Retrying Failed Gearman Jobs

The gearman job queue is great for farming out work. After reading a great post about Poison Jobs, I limited the number of attempts the gearman daemon will retry a job. This seemed fairly straight-forward to me: if a job fails, then the gearman daemon will retry the job the specified number of times. I learned the hard way that it was not that simple. There is specific criteria the gearman daemon follows in order to retry a job.

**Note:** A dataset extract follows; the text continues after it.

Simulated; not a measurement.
{"formula": "Sr2CoWO6", "space_group": "C2/m", "property": "magnetic ground state among collinear orders", "method": {"name": "r²SCAN+U (U = 2.3 eV on Co and 3 eV on W)", "program": "dft", "known_error": "On oxides and halides with a U in our tests, it told rightly whether a magnet has a net moment or is an antiferromagnet in 158 of 184, missed measured ordered moments by 0.3 μB on average, and gave an order to 10 of 11 that really have none. Its competing phases and elements may have used one too. Put on one zero, their energies agreed within 0.13 meV per atom in nine of ten, but about one magnetic run in fifty ended in another state."}, "notes": ["The moments are spins alone, and a site's is that within a sphere whose radius is about 0.4 of its atom's shortest bond.", "The values with spin–orbit coupling rest on a further run, with no atom moved and the spins started along c. All the others leave it out.", "A measured crystal that otherwise matches it is reported with a distortion to a lower symmetry, which the calculated one lacks.", "In our tests on oxides, the gap in r²SCAN with a U missed measured ones by 0.5 eV on average, and was about as often too wide as too narrow.", "With a U, an order of the d orbitals can distort a crystal far more than it really does."], "caution": "Some of these results are doubtful; see the notes after them.", "structure": {"cell": {"a": 9.717, "b": 5.596, "c": 5.647, "beta": 125.52}, "sites": [["Sr", "4i", 0.2512, 0, 0.7556], ["Co", "2a", 0, 0, 0], ["W", "2d", 0, 0.5, 0.5], ["O", "4i", 0.2608, 0, 0.3175], ["O", "8j", 0.03, 0.2595, 0.7683]], "relaxed_in": "r²SCAN+U (U = 2.3 eV on Co and 3 eV on W)", "starting_structure": "a calculated one from the Materials Project"}, "values": {"magnetic_order": "antiferromagnetic", "kind_of_order_is_decided_in_this_method": true, "net_moment_μB_per_formula_unit": 0.0, "site_moments_μB": {"Co": [2.62, -2.62]}, "with_spin_orbit": {"sizes_of_spin_moments_μB": {"Co": 2.62}}, "without_it_on_the_same_k_points": {"sizes_of_spin_moments_μB": {"Co": 2.62}}, "list_of_orders": [{"order": "the ground state's order (spins opposed in 2/5 of the Co–Co pairs at 5.60 Å and all at 5.65 Å)", "energy_meV_per_magnetic_atom": -8.9}, {"order": "spins opposed in 3/5 of the Co–Co pairs at 5.60 Å and none at 5.65 Å", "energy_meV_per_magnetic_atom": -8.7}, {"order": "spins opposed in 4/5 of the Co–Co pairs at 5.60 Å and none at 5.65 Å", "energy_meV_per_magnetic_atom": -0.6}, {"order": "spins opposed in 3/5 of the Co–Co pairs at 5.60 Å and all at 5.65 Å", "energy_meV_per_magnetic_atom": -0.4}, {"order": "parallel spins", "energy_meV_per_magnetic_atom": 0}]}, "ground_state": {"method": "r²SCAN+U", "program": "dft", "energy_above_hull_meV_per_atom": 0}, "notes_on_the_results": {"notes": ["By their coarse meshes of k-points, the list's energies can be several meV off.", "The crystal's relaxation began in space group Fm-3m with 10 atoms in the primitive cell, and didn't keep that symmetry.", "Spins are opposed in 2/5 of the Co–Co pairs at 5.60 Å and in all at 5.65 Å.", "This is the lowest state found from seven collinear starts. The list's distances and energies, per Co, are from rougher runs with fewer k-points, on the structure relaxed from parallel spins. With the full k-points, and relaxed only where that promised a gain, this state lies 8.8 meV per Co below parallel spins. Relaxing this order promised next to no gain, so its structure is the one to which the parallel start relaxed. The list leaves out the state without moments, which lies at +2211.", "The electrons with a U may settle in several states, and this is the lowest that a search found in this cell. The orbitals with a U have less symmetry than the starting structure, and the atoms were free to follow. A run that starts from free atoms' orbitals, with high parallel spins, ends instead in a metal. That lies 89 meV per atom above the lowest state that a search of the orbitals finds, with both on a starting guess that a learned potential had relaxed and DFT hadn't."]}}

This all came about when I noticed a particular gearman worker was throwing an uncaught exception under certain conditions. I assumed that an uncaught exception would cause the gearman daemon to retry the job. I found out that not only did gearman not retry the job, the client was receiving a return code of GEARMAN_SUCCESS. In other words, the client had no idea the worker was blowing up.

The GearmanJob class provides some methods to inform the gearman daemon the result of a job. They are primarily used for synchronous jobs. The sendComplete method will cause the gearman daemon to send a return code of GEARMAN_SUCCESS to the client and can also be used to pass data back to the client. The sendFail method will cause the gearman daemon to send a return code of GEARMAN_WORK_FAIL. This may seem fairly obvious, but it is important to note that calling sendFail will not cause the job to be automatically retried. The client code would have to recognize a return code of GEARMAN_WORK_FAIL and decide whether or not to call the job again.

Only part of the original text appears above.